To indicate this, you can either use unbounded lifetimes or write the function as fn<'jvm>(data: *mut u8, len: usize, _: &'jvm JVM) -> &'jvm mut [u8]. That lets you bind the lifetime of the slice to the JVM, even if you don't actually need the JVM for anything.

2 Likes

Basically what @Michael-F-Bryan said. NewDirectByteBuffer is a tricky API - are you handing off the BB to Java code afterwards? If so, you lose tracking of when the BB is no longer in use, unless you have a clear contract in the code. If the JVM lives for the entire duration of your program, this will leak memory.

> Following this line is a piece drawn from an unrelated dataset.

Relaxed crystal structures

Rb (Fddd), relaxed in r2SCAN:
{"group": "Fddd", "origin": 2, "cell": {"a": 4.892, "b": 17.829, "c": 17.852}, "sites": [["Rb", "16f", 0.125, 0.2544, 0.125]]}

RbLiPt (P4/nmm), relaxed in r2SCAN:
{"group": "P4/nmm", "origin": 2, "cell": {"a": 4.534, "c": 7.343}, "sites": [["Li", "2a", 0.75, 0.25, 0], ["Rb", "2c", 0.25, 0.25, 0.6614], ["Pt", "2c", 0.25, 0.25, 0.1718]]}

I don’t recall if there’s a way to associate a deleter with the DBB so the JVM can call it when the DBB is dead in Java land.

It might be easier (if this works with your scenario) to let Java code allocate the DBB off the C heap (ie ByteBuffer.allocateDirect()) and give you a pointer to it instead.

I'm writing a Rust key-value store. I'll use Java client to set and get. When I'm coding the "get()" part, I need to return a JByteBuffer from a Vec< u8 >, say v. So basically I want to return env.new_direct_byte_buffer(v.as_mut_slice()).unwrap(), where env is the first parameter of the native function.

Maybe I should use new_byte_array() instead? Is it less tricky?

I at first chose DBB because when I was implementing "set()", there is this get_direct_buffer_address to let me get the address of the array. But now I realize that to implement "get()" I don't need that feature.

Besides, I don't really understand why this would leak memory, or why Rust will need to implement a deleter (if it can).

This is what I thought: new_direct_byte_buffer() will receive a parameter of slice (a kind of reference) from Rust side, and use the content in it to create a DBB object in the JVM. Then, the code execution goes back to Java side, while the DBB already resides in Java's off-heap memory. Then Java side will totally manage this DBB, so Rust side needn't bother any more.

new_direct_byte_buffer() is effectively borrowing your allocation; it takes your allocation and wraps it with a DirectByteBuffer Java type. This DBB is then exposed to Java code, which may hold on to it for an arbitrary amount of time. When the DBB is no longer in use on the Java side, GC detects it. For DBB's backed by C heap data (i.e. ByteBuffer.allocateDirect(...)), there's a "cleaner" associated with the DBB that runs as part of finalization (that's changing in a future Java version but that's immaterial to the point here). This cleaner will call free() on the allocation, and the native allocator reclaims the allocation.

In your case, you're attaching a "foreign" allocation to the DBB - Java cannot call free() on it because (a) it doesn't own this memory and (b) it doesn't know which allocator is backing the allocation. So when the DBB is garbage collected, the native memory is not reclaimed.

new_byte_array() should be easier because that's a JVM managed byte[] and it'll reclaim it as part of normal Java heap GC.

2 Likes

Thanks a lot. Your explanation makes this whole process much clearer to me.